TEXT PASSAGE:

If several are the same size you lump them together.

Now you have a cascading system in which if you choose this script, you 
will have "Small ones protected against Big ones" protection in which 
you really don't have to set anything up yourself.

You don't even have to flag them as critical...

Sounds like fun to make in any case.

g) There is a little program called "pam_shield" that uses 
"shield_triggers" to select which kind of behaviour the user wants to 
use in blocking external IPs. It provides several alternatives such as 
IP routing block (blackhole) and iptables block.

You can choose which intervention you want. The scripts are already 
provided. You just have to select the one you want.

>> And to ensure that this is default behaviour?
> 
> Why you think this should be default ?
> 
> Default is to auto-extend thin-data & thin-metadata when needed if you
> set threshold bellow 100%.

Q: In a 100% filled up pool, are snapshots still going to be valid?

Could it be useful to have a default policy of dropping snapshots at 
high consumption? (ie. 99%). But it doesn't have to be default if you 
can easily configure it and the scripts are available.

So no, if the scripts are available and the system doesn't crash as you 
say it doesn't anymore, there does not need to be a default.

Just documented.

I've been condensing this email.

TASK INSTRUCTIONS:
Answer from the thread above:
(a) What does "pam_shield" use to select how external IPs are blocked?
(b) Which two blocking alternatives does it name?
(c) What is the default behavior if the threshold is set below 100%?

INPUT DATA:
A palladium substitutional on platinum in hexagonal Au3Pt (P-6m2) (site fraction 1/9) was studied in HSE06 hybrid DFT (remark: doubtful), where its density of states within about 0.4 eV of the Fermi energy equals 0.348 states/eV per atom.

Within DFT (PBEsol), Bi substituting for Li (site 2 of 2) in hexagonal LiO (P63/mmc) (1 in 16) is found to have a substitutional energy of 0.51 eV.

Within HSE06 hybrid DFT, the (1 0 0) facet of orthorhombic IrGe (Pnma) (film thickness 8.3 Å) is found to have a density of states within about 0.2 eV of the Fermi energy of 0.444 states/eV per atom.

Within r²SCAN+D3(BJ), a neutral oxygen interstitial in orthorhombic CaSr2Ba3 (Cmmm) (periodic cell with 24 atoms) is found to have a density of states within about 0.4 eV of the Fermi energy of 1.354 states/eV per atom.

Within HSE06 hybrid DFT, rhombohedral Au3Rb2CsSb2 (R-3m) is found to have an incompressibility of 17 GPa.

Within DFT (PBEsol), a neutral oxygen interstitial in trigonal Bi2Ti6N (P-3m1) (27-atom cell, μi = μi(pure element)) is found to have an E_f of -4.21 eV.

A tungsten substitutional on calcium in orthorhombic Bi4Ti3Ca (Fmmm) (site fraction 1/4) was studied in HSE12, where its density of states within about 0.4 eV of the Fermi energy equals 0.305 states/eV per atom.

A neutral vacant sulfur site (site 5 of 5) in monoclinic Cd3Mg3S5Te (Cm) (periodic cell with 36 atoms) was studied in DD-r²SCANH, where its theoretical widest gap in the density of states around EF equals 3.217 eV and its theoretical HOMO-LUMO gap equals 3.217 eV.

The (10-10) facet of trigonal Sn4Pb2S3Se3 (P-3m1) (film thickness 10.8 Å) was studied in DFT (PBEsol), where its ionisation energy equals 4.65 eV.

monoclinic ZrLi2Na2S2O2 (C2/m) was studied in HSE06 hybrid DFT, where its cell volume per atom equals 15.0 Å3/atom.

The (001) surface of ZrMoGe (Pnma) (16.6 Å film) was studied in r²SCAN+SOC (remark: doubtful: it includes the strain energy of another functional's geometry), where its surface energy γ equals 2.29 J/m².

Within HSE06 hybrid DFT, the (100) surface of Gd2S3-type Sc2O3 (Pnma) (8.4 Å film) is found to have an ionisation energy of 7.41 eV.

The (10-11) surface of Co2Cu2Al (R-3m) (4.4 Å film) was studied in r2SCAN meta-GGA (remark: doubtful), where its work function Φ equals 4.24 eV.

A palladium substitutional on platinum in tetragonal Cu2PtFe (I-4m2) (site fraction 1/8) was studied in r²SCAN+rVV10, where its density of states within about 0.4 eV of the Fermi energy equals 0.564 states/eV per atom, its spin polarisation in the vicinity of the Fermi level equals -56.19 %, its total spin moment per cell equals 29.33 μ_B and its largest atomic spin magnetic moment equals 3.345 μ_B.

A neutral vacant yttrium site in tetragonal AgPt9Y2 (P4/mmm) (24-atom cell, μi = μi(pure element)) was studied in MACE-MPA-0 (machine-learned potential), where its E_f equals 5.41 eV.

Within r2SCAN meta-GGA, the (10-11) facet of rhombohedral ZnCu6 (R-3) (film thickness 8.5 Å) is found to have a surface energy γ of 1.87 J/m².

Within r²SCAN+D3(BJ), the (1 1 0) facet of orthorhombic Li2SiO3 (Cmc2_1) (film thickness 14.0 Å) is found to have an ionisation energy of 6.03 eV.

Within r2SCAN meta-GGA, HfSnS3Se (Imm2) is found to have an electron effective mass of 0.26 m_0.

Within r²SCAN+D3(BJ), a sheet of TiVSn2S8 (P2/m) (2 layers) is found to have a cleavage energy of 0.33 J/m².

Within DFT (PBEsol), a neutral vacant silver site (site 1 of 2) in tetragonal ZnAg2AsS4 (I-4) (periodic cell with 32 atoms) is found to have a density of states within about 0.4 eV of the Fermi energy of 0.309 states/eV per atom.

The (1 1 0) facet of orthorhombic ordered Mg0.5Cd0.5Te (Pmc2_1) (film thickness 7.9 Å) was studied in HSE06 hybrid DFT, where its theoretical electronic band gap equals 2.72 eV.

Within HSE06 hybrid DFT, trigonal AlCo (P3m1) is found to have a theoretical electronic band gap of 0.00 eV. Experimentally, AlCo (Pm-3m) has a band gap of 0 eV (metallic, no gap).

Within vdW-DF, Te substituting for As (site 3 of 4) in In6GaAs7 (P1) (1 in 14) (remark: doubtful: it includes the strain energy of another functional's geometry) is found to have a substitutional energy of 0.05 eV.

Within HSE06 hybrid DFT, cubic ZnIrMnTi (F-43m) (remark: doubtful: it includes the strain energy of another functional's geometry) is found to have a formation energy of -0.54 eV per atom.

ANSWER FOR THIS EXERCISE:
(a) "shield_triggers"
(b) IP routing block (blackhole) and iptables block
(c) Thin-data and thin-metadata are auto-extended when needed.